The gals explore some of the ways your undying love can seriously backfire on you–or your partner. We dig into the neurology of love and aggression, then explore some individual crimes of passion from across the pond and right here in the U.S. Grab a bottle of The Affair Pinot Noir and prepare your ears for some hideous French pronunciations, even worse British accents, and the alarming similarities between severed penises and Pizza Rolls.
This week, the gals get paranoid exploring the many ways strangers can watch you, even in the privacy of your own home (or Porta Potty). Topics include the perks of porn, lawyering loopholes for perverts, and one real shithead poopy offender. Twist open a box of Naked Grape Merlot, close the blinds, and enjoy some twisted tales of Peeping Toms!

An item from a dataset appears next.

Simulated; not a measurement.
{"formula": "CaInF3", "space_group": "R3m", "property": "Bader charges", "method": {"name": "r²SCAN, with Bader's analysis of the density", "program": "our DFT code", "known_error": "In our tests on over 100 crystals, our DFT code's and VASP's mean charges of an element differed by 0.01 e in the median, and by about 0.3 e at most, in perchlorates, where our DFT code's match a calculation with all the electrons."}, "notes": ["A Bader charge is not an oxidation state: in a salt it's usually smaller, and in an alloy it also counts how the atoms share the space.", "Our own script averages the atoms' charges, and gives any maximum of the density on a bond between two like atoms of a non-metal or metalloid to those atoms.", "The remaining notes are on the crystal's structure and ground state.", "The gap of a halide in r²SCAN is typically 25 to 35% too narrow, by our tests."], "values": {"mean_charges_e": {"Ca": 1.68, "In": 0.87, "F": -0.85}, "mean_basin_volumes_Å3": {"Ca": 12.1, "In": 29.3, "F": 15.5}}, "structure": {"cell": {"a": 6.429, "c": 7.362}, "sites": [["Ca", "3a", 0, 0, 0], ["In", "3a", 0, 0, 0.4591], ["F", "9b", 0.188, 0.812, 0.8898]], "relaxed_in": "r²SCAN", "starting_structure": "a calculated one from the Alexandria database"}, "ground_state": {"method": "r²SCAN", "program": "our DFT code", "energy_above_hull_meV_per_atom": 104, "magnetic_order": "none"}, "run_times": {"this_property": ["Our DFT code, r²SCAN single point with Bader charges (5 atoms, 500 k-points): 7 s on 4 vCPUs (AMD EPYC)."]}}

The gals discuss a couple of utterly bonkers cults that have somehow evaded the spotlight in recent years. These stories will have you saying “Uganda be kidding me!” and googling travel agencies to take you to the comet Hale-Bopp (AKA San Diego). Episode topics include our odds for scoring a Nike endorsement deal, #tfw your apocalypse predictions are thwarted, and everyone’s favorite company, Herbalife. This week’s wine pairing has a bizarre (and somewhat inexplicable) cult following of its own: Kendall Jackson Chardonnay. Go grab a bottle (you know it’s on sale) and enjoy!
The gals explore various motivations and traumas that might trigger arsonist behaviors, techniques for evading capture (which do not include erotic journaling of your capers), and the one way you should not waterproof a circus tent. Criminal cases include John “Pillow Pyro” Orr, Julio Gonzalez, and Peter “Bruce Lee” Dinsdale. This week’s topic is paired with a fiery Garnacha de Fuego, which is not as flammable as it sounds.
The gals dive right in with a classic taboo, discussing the perks and pitfalls of sex with a corpse. Criminal cases include Jeffrey Dahmer, Anatoly Moskvin, Edmund Kemper III, and Bryan Hathaway. This topic is paired with a lovely 2014 Gio Dominico Negro Langhe Nebbiolo, so grab a glass, pop that bottle, and please don’t judge us.